The Hurt Locker is about the breaking moment between one’s conscious life and the possibility of sudden annihilating death. It is about how familiarity with that possibility brings about its own normalcy.

The film’s central character is Sgt. James, the senior member of the unit. The highly episodic film is mostly fashioned around scenes in which the team undertakes to defuse various roadside devices. One would expect that the film therefore constantly generates tension over whether the IED is going to explode, whether one of the team members is going to die. In the opening scene a character who is not one of the primary figures works to defuse a bomb. Because in this early scene we do not know what to expect, because of how the scene is constructed (especially how it is edited), tension builds to an intense level and is then resolved. Midway through the film, the team drives out into the desert and stumbles into an ambush, with bullets whizzing back and forth from an indeterminate source, and American soldiers suddenly falling dead. This scene generates much tension. In another scene James tries to defuse an intricately rigged bomb in a military vehicle. He removes his helmet and protective gear in order to see better. He smokes a cigarette as he works. He knows that if he fails and the device explodes, the protective gear won’t help him. From nearby buildings, and in a more distant minaret, men watch him with binoculars and cameras. We do not know how they are, but the implication is that they had a role in setting up the bomb and want to see whether it explodes, whether James succeeds in defusing it.

The scene with the greatest tension occurs after Sergeant James return home from a tour of duty. He has survived hair-raising encounters with hostile soldiers, bombs rigged to explode in the most ingenious of ways. He has rescued Specialist Eldridge from kidnappers. He’s risked death on a daily basis. This scene shows him in his home with his wife and small child. He wanders down the aisle of a grocery store, picking out items. It’s a most domestic and banal moment. You expect something to happen, some crazed lunatic to enter the store and begin firing, whereupon James will try to intervene and be killed. The irony would be great (and hackneyed)—survive the horrors of the warfront, killed on the home front. But nothing happens. Nothing at all, which is why it is so tense.

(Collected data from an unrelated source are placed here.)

## cubic Sr2AgAl (Fm-3m), at the lattice parameters of Sr2AgZn
DFT-HSE06 results
computed E_g: 0.00 eV

## orthorhombic TiO2 (Pna2_1), +2% [010] uniaxial strain, lateral dimensions fixed
HISS results
computed E_g: 5.64 eV
observed: unstrained TiO2 (phase not stated): band gap 3.0 eV (298 K)

## monoclinic TlNbOBr4 (C2), at 2 GPa
r2SCAN+rVV10 results
computed E_g: 1.10 eV

## orthorhombic IrCoGeSi (Pmn2_1)
DFT-HSE06 results
computed E_g: 0.00 eV

## tetragonal InGaN2 (I-42d)
DFT (LDA) results
computed E_g: 0.43 eV
observed: In0.5Ga0.5N (alloy, wurtzite, P63mc): band gap 1.75 eV (film, 295 K, optical absorption)

## monoclinic CsRbH2S2 (Pm), +1.5% (100) biaxial strain
DFT-PBEsol results
computed E_g: 2.99 eV

## monoclinic PbCd3Se2S2 (C2)
B3LYP results
computed E_g: 2.61 eV

## orthorhombic Sr2Ni2Si5Ge (Amm2)
HSE12s results
computed E_g: 0.00 eV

orthorhombic lead oxide PbO in No. 31, ultrathin sheet, 4L by rev-vdW-DF2 -> ionisation energy 4.8 eV
tetragonal lead tin oxide PbSnO$_2$ in No. 99, ultrathin sheet, 3L by DFT (r2SCAN) (remark: doubtful) -> ionisation energy 5.7 eV
(110)-oriented tetragonal scandium gallium aluminum nitride ScGaAl$_2$N$_4$ surface in No. 99, d$_{slab}$ = 10.7 Å by DFT (LDA) -> ionisation energy 4.4 eV
(11-20)-oriented trigonal B$_3$N$_2$P surface in No. 156, d$_{slab}$ = 8.3 Å by DFT (r2SCAN) -> ionisation energy 4.7 eV
(100)-oriented tetragonal scandium aluminum nitride Sc$_3$AlN$_4$ surface in No. 139, d$_{slab}$ = 11.0 Å by DFT (LDA) -> ionisation energy 4.0 eV
(10-10)-oriented wurtzite ZnO surface, d$_{slab}$ = 11.4 Å by DFT (LDA) -> ionisation energy 6.1 eV [measured: ionisation energy 7.82 eV ((10-10) face)]
(010)-oriented orthorhombic GeSiO$_4$ surface in No. 18, d$_{slab}$ = 4.7 Å by DFT (PBE) -> ionisation energy 7.7 eV
Hf4TiSnS12 in P-1, sheet, 1 layer by hybrid DFT (HSE06) -> ionisation energy 7.0 eV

Simulation summary

r2SCAN+D3(BJ) gives HfVSe3Te [Pm] (opposite spins on successive (001) layers) an average DOS within approximately ±0.4 eV of the Fermi level of 0.475 states/eV per atom, a spin polarisation in the vicinity of the Fermi level of 3.37 % and a max. atomic spin moment ms of 1.572 Bohr magnetons.
AM05 gives Rb2CoF4 [I4/mmm] (spin-restricted) an average DOS within approximately ±0.4 eV of the Fermi level of 0.919 states/eV per atom.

Hf3In2Se6 (C2/m) / r2SCAN+rVV10 / interband ε2 (3 eV): 9.1 / interband ε2 (5 eV): 12
Al8Fe4Ti (I4/mmm) / r²SCAN / interband ε2 (3 eV): 14 / interband ε2 (5 eV): 15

EAM (force field) gives orthorhombic PdW4 (No. 69) a frequency of the lowest Γ-point optical mode (negative values denote imaginary frequencies) of 60.99 cm^-1.
r²SCAN gives cubic InFeCe3 (No. 221) a frequency of the lowest Γ-point optical mode (negative values denote imaginary frequencies) of 54.88 cm^-1.
HSE gives tetragonal Al5Ag2Ti (No. 139) a frequency of the lowest Γ-point optical mode (negative values denote imaginary frequencies) of 88.10 cm^-1.
HSE gives tetragonal PtLuC2 (No. 129) a frequency of the lowest Γ-point optical mode (negative values denote imaginary frequencies) of -132.6 cm^-1.
PET-OMAD-S+D3(BJ) (machine-learned potential) predicts that monoclinic SnSr2Ba2GeS8 (No. 6) has a frequency of the lowest Γ-point optical mode (negative values denote imaginary frequencies) of -45.00 cm^-1.
BEEF-vdW predicts that cubic IrGe2 (No. 225) has a frequency of the lowest Γ-point optical mode (negative values denote imaginary frequencies) of 155.5 cm^-1.
GGA-PBEsol gives Hf3ZrO2Te2 (P3m1) a frequency of the lowest Γ-point optical mode (negative values denote imaginary frequencies) of 58.98 cm^-1.
SevenNet-0 (machine-learned potential) predicts that tetragonal Ni9Mn2Sb (No. 123) has a frequency of the lowest Γ-point optical mode (negative values denote imaginary frequencies) of 74.35 cm^-1.
EAM (force field) predicts that PdAuCu3 (C2/c) has a frequency of the lowest Γ-point optical mode (negative values denote imaginary frequencies) of 48.71 cm^-1.
r²SCAN gives tetragonal SnTi7 (No. 139) (remark: doubtful) a frequency of the lowest Γ-point optical mode (negative values denote imaginary frequencies) of 77.21 cm^-1.
PET-OMat-S (machine-learned potential) gives La4AsSe3 (R-3m) a frequency of the lowest Γ-point optical mode (negative values denote imaginary frequencies) of 59.99 cm^-1.
SevenNet-0+D3(BJ) (machine-learned potential) gives triclinic C10H15N3S8 (No. 1) a frequency of the lowest Γ-point optical mode (negative values denote imaginary frequencies) of 48.31 cm^-1.
GGA-PBEsol gives monoclinic Mg3SrSiN4 (No. 8) a frequency of the lowest Γ-point optical mode (negative values denote imaginary frequencies) of 114.8 cm^-1, a mean electronic dielectric constant ε_∞ of 5.389 and a n_∞ (orientational average) of 2.321.
MACE-MPA-0 (machine-learned potential) gives monoclinic ZnCdCs4Ge2 (No. 12) a frequency of the lowest Γ-point optical mode (negative values denote imaginary frequencies) of 26.55 cm^-1.
PET-OMat-S (machine-learned potential) predicts that orthorhombic SnNa2I4 (No. 65) has a frequency of the lowest Γ-point optical mode (negative values denote imaginary frequencies) of 34.00 cm^-1.
r²SCAN predicts that hexagonal InPdSr (No. 189) has a frequency of the lowest Γ-point optical mode (negative values denote imaginary frequencies) of 58.23 cm^-1.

War is supposed to be long stretches of boredom interrupted by brief and intense moments of violent terror. The Hurt Locker is built on this principle.

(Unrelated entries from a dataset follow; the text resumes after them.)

Calculated properties

- otherwise clean GaAs(001)-c(4×4)α, reaction H* → H(g) (desorption of a radical) at a surface Ga atom, a neighbouring As bears nothing, the dimer is the middle one of its block, 1.28 nm² cell: r2SCAN+rVV10 length of the Ga-H bond before it breaks 1.55 Å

DFT results

According to r²SCAN+rVV10, the reaction AsH3(g) → AsH2* + H* (dissociative adsorption) at neighbouring atoms of two dimers in one row (bare Ge and bare Ge) on clean Si(001)-2×1 (2.36 nm² cell) (remark: a state with two lone dangling bonds may have a lower, spin-polarized form) has an interatomic distance of the newly created As-Ge bond in the reaction product of 2.44 angstrom and an interatomic distance of the newly created H-Ge bond in the reaction product of 1.53 angstrom.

- ZrTi2RuN4 (R3m): DFT (PBEsol) (remark: without LO-TO splitting) highest optical phonon frequency at Γ 689 cm-1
trigonal IrAl3 [P-3m1, #164] / r²SCAN / calculated density 7.517 g/cc / average nearest-neighbor distance 2.621 angstrom / unit cell dimension a 2.884 angstrom / cell parameter along the c axis 8.379 angstrom / average Ir-site bond length (12 nearest neighbors) 2.724 angstrom
trigonal Ge2As2Te5 [P-3m1, #164], -2.25% uniaxial strain along [11-20], other dimensions held / vdW-DF-cx / energy relative to the unstrained structure 4.624 meV atom⁻¹ / σ (uniaxial, tension positive) -2.480 GPa
trigonal SnGe3C2 [P3m1, #156], -1.6% biaxial strain in the (0001) plane / r2SCAN+D3(BJ) / electronic density of states near the Fermi level (within about 0.2 eV) 0.135 states/eV per atom
orthorhombic ZrTi3N2 [Imma, #74], at 2 GPa / PET-OMat-S (machine-learned potential) / atomic volume 13.3 Å^3/atom
orthorhombic CsAg2I3 [Immm, #71] / PBEsol / isotropic aggregate VS 1.154 km s⁻¹ / Debye temperature derived from elastic moduli 116.4 K
monoclinic Cd2Ge2AsP3 [C2, #5], +2% uniaxial strain along [100] / HSE06 / unit cell dimension a 12.62 angstrom / unit-cell parameter b 5.747 angstrom / cell parameter along the c axis 5.824 angstrom / calculated density 4.781 g/cc / average nearest-neighbor distance 2.413 angstrom / distance from arsenic to the closest atom in its first coordination shell 2.432 angstrom
rhombohedral Al8As5Sb3 [R3m, #160] / PBEsol+D3(BJ) / theoretical band gap 0.53 eV
Cd6MgSe3Te4 [R3m] / HSEsol / theoretical band gap 1.04 eV
tetragonal Ta7NbMo4 [I4/mmm, #139] / SevenNet-l3i5 (machine-learned potential) / atomic volume 17.4 Å^3/atom
BiInS3 [P21/m] / PBEsol / atomic volume 25.0 Å^3/atom
orthorhombic La3Zn2Ga [Cmmm, #65] / PET-OMat-S (machine-learned potential) / atomic volume 26.7 Å^3/atom
orthorhombic MgLuNO [Pmma, #51] / r²SCAN / theoretical band gap 1.74 eV
L21 TaFe2Al, +0.8% biaxial strain in the (110) plane / EAM (force field) / atomic volume 13.7 Å^3/atom
rhombohedral InGaP2 [R3m, #160] / GFN1-xTB (tight binding) / atomic volume 24.1 Å^3/atom
tetragonal MgTlSb [P4/nmm, #129] / PET-OMAD-S (machine-learned potential) (remark: without LO-TO splitting) / highest optical phonon frequency at Γ 225 1/cm
tetragonal BaMgSi3 [I-4m2, #119] / PBEsol / E_form -0.23 eV per atom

The final scene in this film reminded me of the concluding image in Runaway Train (1985; dir. Andrey Konchalovskiy), with the escaped and doomed convict played by Jon Voight standing on the top of a locomotive careening at breakneck speed down the track towards a dead-end. This is his willing apprehension of his own impending annihilation. It’s a moment of terrific glory, of existential self-assertion. In The Hurt Locker Sergeant James heads alone down a deserted street towards an IED that he must defuse. He doesn’t know if he is going to die, but’s it’s clear that the uncertainty, the tension, makes him alive. It makes him who he is. It’s the essential scene in the film.